■ **What is needed**
Verbatim, and with nothing else, reproduce the data below from its first line through the line containing "Simulated; not a measurement.".

■ **Source data**
####
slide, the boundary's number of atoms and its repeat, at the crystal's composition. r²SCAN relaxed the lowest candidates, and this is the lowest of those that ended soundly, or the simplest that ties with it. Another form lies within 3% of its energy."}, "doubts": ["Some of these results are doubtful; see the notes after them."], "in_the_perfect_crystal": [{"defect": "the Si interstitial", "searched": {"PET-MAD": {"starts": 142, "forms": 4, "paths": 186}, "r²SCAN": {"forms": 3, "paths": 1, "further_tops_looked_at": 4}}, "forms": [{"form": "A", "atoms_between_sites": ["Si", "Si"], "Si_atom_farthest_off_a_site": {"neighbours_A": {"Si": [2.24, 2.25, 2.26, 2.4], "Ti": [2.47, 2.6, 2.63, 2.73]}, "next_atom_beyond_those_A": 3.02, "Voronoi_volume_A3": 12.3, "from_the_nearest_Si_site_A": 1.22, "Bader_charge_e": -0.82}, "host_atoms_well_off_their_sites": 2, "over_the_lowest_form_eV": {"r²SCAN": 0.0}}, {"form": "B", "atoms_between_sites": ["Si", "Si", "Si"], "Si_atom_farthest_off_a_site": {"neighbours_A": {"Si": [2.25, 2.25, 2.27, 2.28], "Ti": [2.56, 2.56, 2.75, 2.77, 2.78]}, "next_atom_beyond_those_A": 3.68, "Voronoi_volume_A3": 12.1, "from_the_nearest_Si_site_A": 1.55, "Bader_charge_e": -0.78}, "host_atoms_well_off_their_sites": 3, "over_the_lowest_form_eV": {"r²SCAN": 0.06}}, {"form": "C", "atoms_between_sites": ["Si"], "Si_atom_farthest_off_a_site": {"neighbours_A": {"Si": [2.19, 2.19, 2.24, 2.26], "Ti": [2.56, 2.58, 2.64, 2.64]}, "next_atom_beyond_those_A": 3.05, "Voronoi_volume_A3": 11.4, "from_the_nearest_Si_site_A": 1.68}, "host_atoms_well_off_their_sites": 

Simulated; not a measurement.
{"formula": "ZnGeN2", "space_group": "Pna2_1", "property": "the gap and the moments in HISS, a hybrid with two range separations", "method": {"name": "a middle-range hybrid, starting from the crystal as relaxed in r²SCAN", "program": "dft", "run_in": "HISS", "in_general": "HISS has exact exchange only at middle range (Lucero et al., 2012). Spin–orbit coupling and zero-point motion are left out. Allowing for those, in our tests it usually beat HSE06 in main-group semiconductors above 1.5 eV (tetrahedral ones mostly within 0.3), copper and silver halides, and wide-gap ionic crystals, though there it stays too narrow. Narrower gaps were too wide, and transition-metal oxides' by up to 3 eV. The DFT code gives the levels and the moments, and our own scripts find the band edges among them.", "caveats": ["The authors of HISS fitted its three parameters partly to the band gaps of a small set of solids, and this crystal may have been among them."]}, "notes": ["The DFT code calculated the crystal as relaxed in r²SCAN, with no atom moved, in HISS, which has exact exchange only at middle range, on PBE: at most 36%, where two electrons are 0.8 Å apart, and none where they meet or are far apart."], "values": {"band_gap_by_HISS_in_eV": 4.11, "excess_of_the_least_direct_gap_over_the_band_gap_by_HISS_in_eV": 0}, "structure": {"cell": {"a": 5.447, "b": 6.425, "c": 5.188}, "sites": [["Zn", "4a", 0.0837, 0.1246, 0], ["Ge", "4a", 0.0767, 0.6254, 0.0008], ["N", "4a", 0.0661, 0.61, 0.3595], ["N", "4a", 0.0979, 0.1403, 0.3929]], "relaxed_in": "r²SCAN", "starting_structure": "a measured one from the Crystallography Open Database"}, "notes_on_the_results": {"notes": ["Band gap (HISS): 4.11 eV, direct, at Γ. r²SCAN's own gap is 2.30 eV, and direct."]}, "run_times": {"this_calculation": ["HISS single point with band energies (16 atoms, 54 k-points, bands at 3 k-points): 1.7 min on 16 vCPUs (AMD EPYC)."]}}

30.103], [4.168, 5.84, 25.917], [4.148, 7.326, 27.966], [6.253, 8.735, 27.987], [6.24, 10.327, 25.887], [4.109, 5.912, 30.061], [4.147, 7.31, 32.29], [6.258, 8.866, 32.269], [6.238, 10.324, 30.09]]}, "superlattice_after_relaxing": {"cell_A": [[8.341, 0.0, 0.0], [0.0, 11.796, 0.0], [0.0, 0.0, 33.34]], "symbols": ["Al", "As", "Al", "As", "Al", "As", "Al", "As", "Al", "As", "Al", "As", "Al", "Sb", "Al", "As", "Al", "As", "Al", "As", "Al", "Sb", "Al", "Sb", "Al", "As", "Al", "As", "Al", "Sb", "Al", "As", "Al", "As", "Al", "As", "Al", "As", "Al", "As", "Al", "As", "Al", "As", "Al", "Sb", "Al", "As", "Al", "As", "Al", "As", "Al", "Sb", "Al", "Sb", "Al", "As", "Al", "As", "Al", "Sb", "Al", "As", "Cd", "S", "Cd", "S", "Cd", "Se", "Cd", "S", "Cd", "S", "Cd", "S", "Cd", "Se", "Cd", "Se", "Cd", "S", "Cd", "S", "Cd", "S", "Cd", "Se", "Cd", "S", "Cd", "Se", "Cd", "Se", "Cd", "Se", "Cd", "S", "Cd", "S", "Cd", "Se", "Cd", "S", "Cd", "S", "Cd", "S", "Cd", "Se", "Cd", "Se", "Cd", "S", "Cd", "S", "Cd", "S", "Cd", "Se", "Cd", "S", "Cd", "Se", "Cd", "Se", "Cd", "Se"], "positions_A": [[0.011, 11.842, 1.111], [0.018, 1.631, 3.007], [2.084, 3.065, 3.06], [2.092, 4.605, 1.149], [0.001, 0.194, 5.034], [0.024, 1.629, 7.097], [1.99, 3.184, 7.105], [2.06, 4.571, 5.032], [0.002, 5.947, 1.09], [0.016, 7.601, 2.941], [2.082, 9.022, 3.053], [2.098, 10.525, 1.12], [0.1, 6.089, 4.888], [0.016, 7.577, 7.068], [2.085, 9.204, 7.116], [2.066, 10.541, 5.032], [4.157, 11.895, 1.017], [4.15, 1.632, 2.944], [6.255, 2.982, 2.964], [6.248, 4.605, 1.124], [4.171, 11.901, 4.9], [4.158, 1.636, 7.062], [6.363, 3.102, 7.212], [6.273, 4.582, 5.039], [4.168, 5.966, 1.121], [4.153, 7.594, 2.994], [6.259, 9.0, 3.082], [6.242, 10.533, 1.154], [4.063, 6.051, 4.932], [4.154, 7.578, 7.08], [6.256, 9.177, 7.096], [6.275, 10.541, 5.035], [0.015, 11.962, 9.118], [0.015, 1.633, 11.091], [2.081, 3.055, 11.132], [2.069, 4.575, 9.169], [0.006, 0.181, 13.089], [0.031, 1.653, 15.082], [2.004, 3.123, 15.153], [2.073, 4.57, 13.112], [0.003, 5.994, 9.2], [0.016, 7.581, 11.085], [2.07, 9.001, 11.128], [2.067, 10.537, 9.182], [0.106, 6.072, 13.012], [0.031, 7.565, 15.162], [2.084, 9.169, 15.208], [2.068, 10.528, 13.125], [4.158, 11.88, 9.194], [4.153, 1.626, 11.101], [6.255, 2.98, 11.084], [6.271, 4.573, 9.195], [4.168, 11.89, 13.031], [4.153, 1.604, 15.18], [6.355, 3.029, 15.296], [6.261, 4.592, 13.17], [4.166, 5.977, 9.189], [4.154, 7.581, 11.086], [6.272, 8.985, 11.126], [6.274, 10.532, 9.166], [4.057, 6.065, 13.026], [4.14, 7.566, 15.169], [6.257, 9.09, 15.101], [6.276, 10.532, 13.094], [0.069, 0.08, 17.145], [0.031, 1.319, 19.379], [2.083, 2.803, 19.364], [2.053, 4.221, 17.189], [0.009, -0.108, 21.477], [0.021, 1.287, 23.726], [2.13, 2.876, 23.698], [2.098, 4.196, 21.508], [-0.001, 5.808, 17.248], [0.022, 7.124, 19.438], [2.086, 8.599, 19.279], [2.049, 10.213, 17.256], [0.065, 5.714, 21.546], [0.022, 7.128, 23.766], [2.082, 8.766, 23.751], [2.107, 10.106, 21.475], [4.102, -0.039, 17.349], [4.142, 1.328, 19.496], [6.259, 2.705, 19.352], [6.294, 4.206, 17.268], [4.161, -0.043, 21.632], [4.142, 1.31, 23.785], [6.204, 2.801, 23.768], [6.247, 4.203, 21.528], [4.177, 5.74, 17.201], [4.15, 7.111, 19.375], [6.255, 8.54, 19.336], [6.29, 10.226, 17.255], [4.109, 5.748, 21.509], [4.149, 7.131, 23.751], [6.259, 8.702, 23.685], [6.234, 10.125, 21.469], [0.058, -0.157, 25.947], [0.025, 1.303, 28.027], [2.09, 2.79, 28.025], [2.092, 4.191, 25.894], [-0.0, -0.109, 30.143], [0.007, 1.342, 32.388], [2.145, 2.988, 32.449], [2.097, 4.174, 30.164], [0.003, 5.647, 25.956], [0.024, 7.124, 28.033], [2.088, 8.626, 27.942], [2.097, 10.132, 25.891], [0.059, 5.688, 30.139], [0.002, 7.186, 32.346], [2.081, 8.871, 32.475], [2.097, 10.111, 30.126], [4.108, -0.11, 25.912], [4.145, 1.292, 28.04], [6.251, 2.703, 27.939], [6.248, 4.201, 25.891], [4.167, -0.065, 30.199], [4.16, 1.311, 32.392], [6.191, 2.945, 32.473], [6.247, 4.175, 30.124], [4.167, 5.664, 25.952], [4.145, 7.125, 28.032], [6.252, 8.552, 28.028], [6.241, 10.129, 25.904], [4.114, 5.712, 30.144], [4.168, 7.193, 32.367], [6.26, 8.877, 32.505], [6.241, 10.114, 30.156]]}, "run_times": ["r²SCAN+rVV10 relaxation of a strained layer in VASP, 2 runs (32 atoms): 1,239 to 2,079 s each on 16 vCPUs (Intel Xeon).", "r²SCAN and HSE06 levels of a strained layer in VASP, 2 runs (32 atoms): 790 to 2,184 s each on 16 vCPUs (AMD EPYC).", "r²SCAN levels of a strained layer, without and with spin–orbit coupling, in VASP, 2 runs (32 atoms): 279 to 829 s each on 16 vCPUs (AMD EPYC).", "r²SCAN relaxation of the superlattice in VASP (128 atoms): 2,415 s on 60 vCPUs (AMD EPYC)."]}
####
■ **Answer box**
slide, the boundary's number of atoms and its repeat, at the crystal's composition. r²SCAN relaxed the lowest candidates, and this is the lowest of those that ended soundly, or the simplest that ties with it. Another form lies within 3% of its energy."}, "doubts": ["Some of these results are doubtful; see the notes after them."], "in_the_perfect_crystal": [{"defect": "the Si interstitial", "searched": {"PET-MAD": {"starts": 142, "forms": 4, "paths": 186}, "r²SCAN": {"forms": 3, "paths": 1, "further_tops_looked_at": 4}}, "forms": [{"form": "A", "atoms_between_sites": ["Si", "Si"], "Si_atom_farthest_off_a_site": {"neighbours_A": {"Si": [2.24, 2.25, 2.26, 2.4], "Ti": [2.47, 2.6, 2.63, 2.73]}, "next_atom_beyond_those_A": 3.02, "Voronoi_volume_A3": 12.3, "from_the_nearest_Si_site_A": 1.22, "Bader_charge_e": -0.82}, "host_atoms_well_off_their_sites": 2, "over_the_lowest_form_eV": {"r²SCAN": 0.0}}, {"form": "B", "atoms_between_sites": ["Si", "Si", "Si"], "Si_atom_farthest_off_a_site": {"neighbours_A": {"Si": [2.25, 2.25, 2.27, 2.28], "Ti": [2.56, 2.56, 2.75, 2.77, 2.78]}, "next_atom_beyond_those_A": 3.68, "Voronoi_volume_A3": 12.1, "from_the_nearest_Si_site_A": 1.55, "Bader_charge_e": -0.78}, "host_atoms_well_off_their_sites": 3, "over_the_lowest_form_eV": {"r²SCAN": 0.06}}, {"form": "C", "atoms_between_sites": ["Si"], "Si_atom_farthest_off_a_site": {"neighbours_A": {"Si": [2.19, 2.19, 2.24, 2.26], "Ti": [2.56, 2.58, 2.64, 2.64]}, "next_atom_beyond_those_A": 3.05, "Voronoi_volume_A3": 11.4, "from_the_nearest_Si_site_A": 1.68}, "host_atoms_well_off_their_sites": 

Simulated; not a measurement.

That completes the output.